In the original version, there was a bug in the code of the model experiment measuring localization accuracy as a function of azimuth. There were two errors in the implementation of this experiment, which partially offset each other. First, the stimuli were supposed to be rendered in the horizontal plane (0 degrees elevation) but were accidentally rendered instead at a wide range of elevations. Second, the stimuli for the model omitted the noise that was added to the stimuli in the original human experiment. Correction of the bug leaves the conclusions unaffected. Nonetheless, some text passages and Figures 3c, 7b and 7c as well as Extended Data Figures 3, 7, 8 and 9b required updating.
The graphs for the affected experiment, shown in Figure 3c and Extended Data Figure 9b, were updated. In Figure 3c, the graph showing localization accuracy of our model for broadband noise at different azimuthal positions was replaced. The graph plots mean absolute localization error (Mean abs. error) of the same noise bursts used in the human experiment. As the new experiment tested fewer positions (to match the original human experiment), the number of positions plotted in the graph changed. Similarly, all four panels of Extended Data Figure 9b were updated to show the correct model accuracy for broadband noise bursts at different azimuthal positions.

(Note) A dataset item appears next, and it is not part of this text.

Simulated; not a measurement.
{"formula": "Rb2BiNpTe4", "space_group": "P2/m", "property": "electric field gradients and quadrupole couplings", "method": {"name": "r²SCAN+rVV10", "program": "dft", "known_error": "In our tests on 74 crystals, none a known magnet or with a U, 83 quadrupole couplings lay typically 10% from the measured ones, but small ones can be far off, and in four salts with nearly degenerate d orbitals Fe's Mössbauer splittings were mostly 1.6 to 3 times too large."}, "notes": ["The gradients are for atoms at rest. Vzz is the tensor's principal value of largest size. A coupling is the size of eQVzz/h, for the isotope's tabulated quadrupole moment Q (Stone, IAEA, INDC(NDS)-0833, 2021, and for Bi arXiv:2503.19488). A site's number counts its element's sites in the structure's order. The gradients are calculated with harder PAW data than usual, which can change the gradients at elements other than Bi by about a tenth.", "Spin–orbit coupling is left out, which can move the gradients at and beside Bi, Np and Te. In our tests it moved some heavy elements' by next to nothing, and Bi's in Bi₂Se₃ by over half.", "The gradients are those of the magnetic state, whose order, uneven filling of the orbitals or slight distortion can give a site a gradient or an asymmetry that the structure's symmetry forbids. Where it makes a site's atoms differ, the largest is given. An NQR line leaves out the hyperfine field of that order, which would split it.", "The remaining notes are on the crystal's structure and ground state.", "A partly filled 5f shell has several states in r²SCAN, and a calculation can end in one that is up to 0.1 eV per atom above the lowest, with another gap and another ranking of the magnetic orders.", "The ground state's moments on neptunium are the spins alone, without the orbital moments that spin–orbit coupling brings. The real moments on neptunium, and their order, may be quite different, or they may vanish.", "The ground state's two gaps alone don't show whether spin–orbit coupling has inverted the bands.", "With moments on an open 5f shell, the gap in r²SCAN+rVV10 was typically one to two thirds of HSE06's in our tests, both without spin–orbit coupling, which may narrow them.", "With spin–orbit coupling a gap in r²SCAN+rVV10 is usually too narrow, unless the bands are inverted, so it needn't be nearer the real one than the gap without.", "r²SCAN+rVV10 can choose the wrong magnetic order, or give one to a crystal that really has none."], "structure": {"cell": {"a": 7.955, "b": 4.586, "c": 8.864, "beta": 107.33}, "sites": [["Rb", "1a", 0, 0, 0], ["Rb", "1e", 0.5, 0.5, 0], ["Bi", "1f", 0, 0.5, 0.5], ["Np", "1g", 0.5, 0, 0.5], ["Te", "2m", 0.2346, 0, 0.7056], ["Te", "2n", 0.2639, 0.5, 0.2929]], "relaxed_in": "r²SCAN+rVV10", "starting_structure": "a calculated one from the Alexandria database"}, "values": {"sites": {"Rb1": {"Vzz_1e21_V_per_m2": -3.27, "asymmetry": 0.08, "isotope": "87Rb", "quadrupole_coupling_size_MHz": 10.6, "highest_NQR_line_MHz": 5.29}, "Rb2": {"Vzz_1e21_V_per_m2": -2.89, "asymmetry": 0.09, "isotope": "87Rb", "quadrupole_coupling_size_MHz": 9.34, "highest_NQR_line_MHz": 4.68}, "Bi": {"Vzz_1e21_V_per_m2": 8.97, "asymmetry": 0.59, "Vzz_axis": "along a", "isotope": "209Bi", "quadrupole_coupling_size_MHz": 91.5, "highest_NQR_line_MHz": 14.8}, "Np": {"Vzz_1e21_V_per_m2": null}, "Te1": {"Vzz_1e21_V_per_m2": -24.1, "asymmetry": 0.22}, "Te2": {"Vzz_1e21_V_per_m2": 23.8, "asymmetry": 0.03}}}, "ground_state": {"method": "r²SCAN+rVV10", "program": "dft", "energy_above_hull_meV_per_atom": 6, "magnetic_order": "antiferromagnetic"}, "notes_on_the_results": {"notes": ["In 10²¹ V/m², Vzz comes out as +2.16 (asymmetry 0.23) at Np. That isn't given as a value, since the f shell may be partly filled, and this calculation can't be relied on for which of its orbitals are filled.", "By Löwdin's projections, Bi's p orbital along the axis of Vzz holds 0.79 electrons, and the two across it 0.83 each on average. These counts move charge from anions to cations, so they compare only between sites with like neighbours, and to about 0.03 electron. In our tests an imbalance of under 0.2 electron followed the gradient poorly."]}, "run_times": {"this_property": ["r²SCAN+rVV10 single point with electric field gradients (16 atoms, 64 k-points, spin-polarised, 800 eV cutoff): 7.7 min on 16 vCPUs (Intel Xeon).", "r²SCAN+rVV10 single point (16 atoms, 64 k-points, spin-polarised): 1.7 min on 16 vCPUs (Intel Xeon).", "Together these used 2.5 vCPU-hours."]}}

Several graphs that combine data across experiments were also affected and needed updating. The graphs in Figure 7b and c, showing overall human-model dissimilarity and the experiment-specific effect of training conditions, were updated. Figure 7b shows the overall human–model dissimilarity for natural and unnatural training conditions. The results did not change qualitatively but the dissimilarity for the naturalistic condition was adjusted to be 0.201 instead of 0.183. The dissimilarities in the other conditions were also adjusted (anechoic condition: to 0.252 instead of 0.245; noiseless condition: to 0.263 instead of 0.226; unnatural sounds condition: to 0.302 instead of 0.293). Figure 7c visualizes the effect of unnatural training conditions on human–model dissimilarity for individual experiments, expressed as the effect size of the difference in dissimilarity between the natural and each unnatural training condition (Cohen’s d, computed between human–model dissimilarity for networks in normal and modified training conditions). Positive numbers denote a worse resemblance to human data compared to the model trained in normal conditions. The effect sizes for the azimuth experiment were modest in the original version of the graph and remain so in the updated version. These values have been updated for each of the unnatural training conditions (anechoic condition: to –0.05 instead of 0.46; noiseless condition: to 1.17 instead of –0.96; unnatural sounds condition: to 0.05 instead of 0.16). The bars of the bar graph have been modified to reflect this change.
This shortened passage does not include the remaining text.